Defendant was physically stopped and detained only after the officer observed him remove what appeared to be a handgun from his waistband and place it into a garbage can. “It is quite apparent to an experienced police officer, and indeed it may almost be considered common knowledge, that a handgun is often carried in the waistband” (People v. Benjamin, 51 N.Y.2d 267, 271;People v. Rivera, 286 A.D.2d 235). Moreover, the “bulge or grasp at the waist is telltale of a weapon,' and upon the officer's observation of “defendant's grasping motion, the officer had reasonable suspicion of criminal activity, which justified the [stop]” (People v. Rivera, 286 A.D.2d 235,supra at 235–236;People v. Rodriguez, 71 AD3d 436). Accordingly, the police had at least a reasonable suspicion to detain defendant while a fellow officer retrieved the abandoned firearm ( see People v. Gayle, 187 A.D.2d 450). The encounter ripened into probable cause to arrest once the police recovered the abandoned weapon from the area where defendant had dropped it ( see People v. Butler, 293 A.D.2d 686,lv denied98 N.Y.2d 695;People v. Hills, 295 A.D.2d 365,lv denied98 N.Y.2d 730;People v. Santiago, 206 A.D.2d 492,lv denied84 N.Y.2d 872;People v. Yizar, 196 A.D.2d 517,lv denied82 N.Y.2d 809;People v. Wilson, 147 A.D.2d 602).
As for the admissibility of the weapon retrieved from a garbage can, since defendant's purposeful abandonment of the property was not precipitated by any illegal police conduct, he lacks standing to challenge its recovery ( see People v. Martinez, 80 N.Y.2d 444,supra; People v. Leung, 68 N.Y.2d 734,supra; see also People v. Mora, 259 A.D.2d 562;People v. Ramirez–Portoreal, 88 N.Y.2d 99). In any event, the weapon was properly searched for and recovered based upon the police officer's observations and there was no police conduct which could be construed in any manner as an unreasonable governmental intrusion ( see People v.

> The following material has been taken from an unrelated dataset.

Simulation summary

According to r2SCAN+rVV10 on rescaled r2SCAN geometries, a Nᵢ center in W in Im3̄m (P_N₂ = 1 bar, solid solution only, compounds not considered) (remark: the same calculation in r2SCAN missed its lab check on heats of solution) has a log10 of the solubility in N atoms per host atom (100 °C) of -22.8, a log10 of the solubility in N atoms per host atom (400 °C) of -14.4 and a log10 of the solubility in N atoms per host atom (800 °C) of -10.4. At the PBEsol on rescaled RPBE geometries level, a Nᵢ center in Co in Fm3̄m (FM, at 1 bar N₂, compound formation neglected) (remark: the same calculation in RPBE missed its lab check on heats of solution) shows a log10 of the solubility in N atoms per host atom (400 °C) of -2.3 and a log10 of the solubility in N atoms per host atom (800 °C) of -3.1. According to r2SCAN, a Nᵢ center in Mo in Im3̄m (NH₃ and H₂ partial pressures of 1 bar each, compound formation neglected) (remark: this method missed its lab check on heats of solution) has a log10 of the solubility in N atoms per host atom (100 °C) of -15.0, a log10 of the solubility in N atoms per host atom (400 °C) of -7.5 and a log10 of the solubility in N atoms per host atom (800 °C) of -3.8. According to r2SCAN+rVV10 on rescaled r2SCAN geometries, the N–vacancy complex in V in Im3̄m (exposed to NH₃ and H₂ at 1 bar each, equilibrium vacancy population, compound formation suppressed) (remark: not checked against measurements; run without spin, though r2SCAN would give the crystal moments; a site further from the vacancy may bind it more; beyond the dilute limit, so only a formal value) has a log10 of the solubility in N atoms per host atom (100 °C) of 0.6, a log10 of the solubility in N atoms per host atom (400 °C) of 1.2 and a log10 of the solubility in N atoms per host atom (800 °C) of 1.7. At the PBEsol on rescaled r2SCAN geometries level, a Nᵢ center in TaC in Fm3̄m (P_N₂ = 1 bar, solid solution only, compounds not considered) (remark: not checked against measurements) shows a log10 of the solubility in N atoms per host atom (100 °C) of -57.1, a log10 of the solubility in N atoms per host atom (400 °C) of -33.6 and a log10 of the solubility in N atoms per host atom (800 °C) of -22.6. At the RPBE level, the N–vacancy complex in Ni in Fm3̄m (FM, with equilibrium vacancies, at 1 bar N₂, compound formation neglected) (remark: not checked against measurements) shows a log10 of the solubility in N atoms per host atom (100 °C) of -32.0, a log10 of the solubility in N atoms per host atom (400 °C) of -19.4 and a log10 of the solubility in N atoms per host atom (800 °C) of -13.5. According to r2SCAN+rVV10 on rescaled r2SCAN geometries, the N–vacancy complex in Nb in Im3̄m (exposed to NH₃ and H₂ at 1 bar each, equilibrium vacancy population, compound formation suppressed) (remark: not checked against measurements; beyond the dilute limit, so only a formal value) has a log10 of the solubility in N atoms per host atom (400 °C) of 0.1 and a log10 of the solubility in N atoms per host atom (800 °C) of 1.3. According to PBEsol on rescaled r2SCAN geometries, the N–vacancy complex in Al in Fm3̄m (exposed to NH₃ and H₂ at 1 bar each, equilibrium vacancy population, compound formation suppressed) (remark: not checked against measurements; a site further from the vacancy may bind it more; beyond the dilute limit, so only a formal value) has a log10 of the solubility in N atoms per host atom (800 °C) of -1.1. According to r2SCAN, a Nᵢ center in Ru in P6₃/mmc (P_N₂ = 1 bar, solid solution only, compounds not considered) (remark: this method missed its lab check on heats of solution) has a log10 of the solubility in N atoms per host atom (100 °C) of -29.1, a log10 of the solubility in N atoms per host atom (400 °C) of -18.1 and a log10 of the solubility in N atoms per host atom (800 °C) of -13.0.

Morales, 197 A.D.2d 710,appeal denied82 N.Y.2d 900People v. Goodwine, 177 A.D.2d 708,appeal denied79 N.Y.2d 920;see also People v. Meredith, 201 A.D.2d 674,appeal denied83 N.Y.2d 1005).
Thus, since the police were justified in approaching, stopping and subsequently arresting defendant, the weapon recovered will be admissible at trial.
HUNTLEY ISSUE
As for the statement made by defendant to Officer Burbridge while on the way to the 79th Police Precinct, the record is clear that the statement was voluntary and spontaneous and was not the product of police interrogation or its functional equivalent ( see People v. Rivers, 56 N.Y.2d 476;see also People v. Davis, 261 A.D.2d 411,lv denied93 N.Y.2d 1002;People v. Green, 258 A.D.2d 531,lv denied93 N.Y.2d 971;People v. Schreiber, 250 A.D.2d 786,lv denied92 N.Y.2d 905).
Accordingly, the statement will not be suppressed.
This shall constitute the Decision and Order of the Court.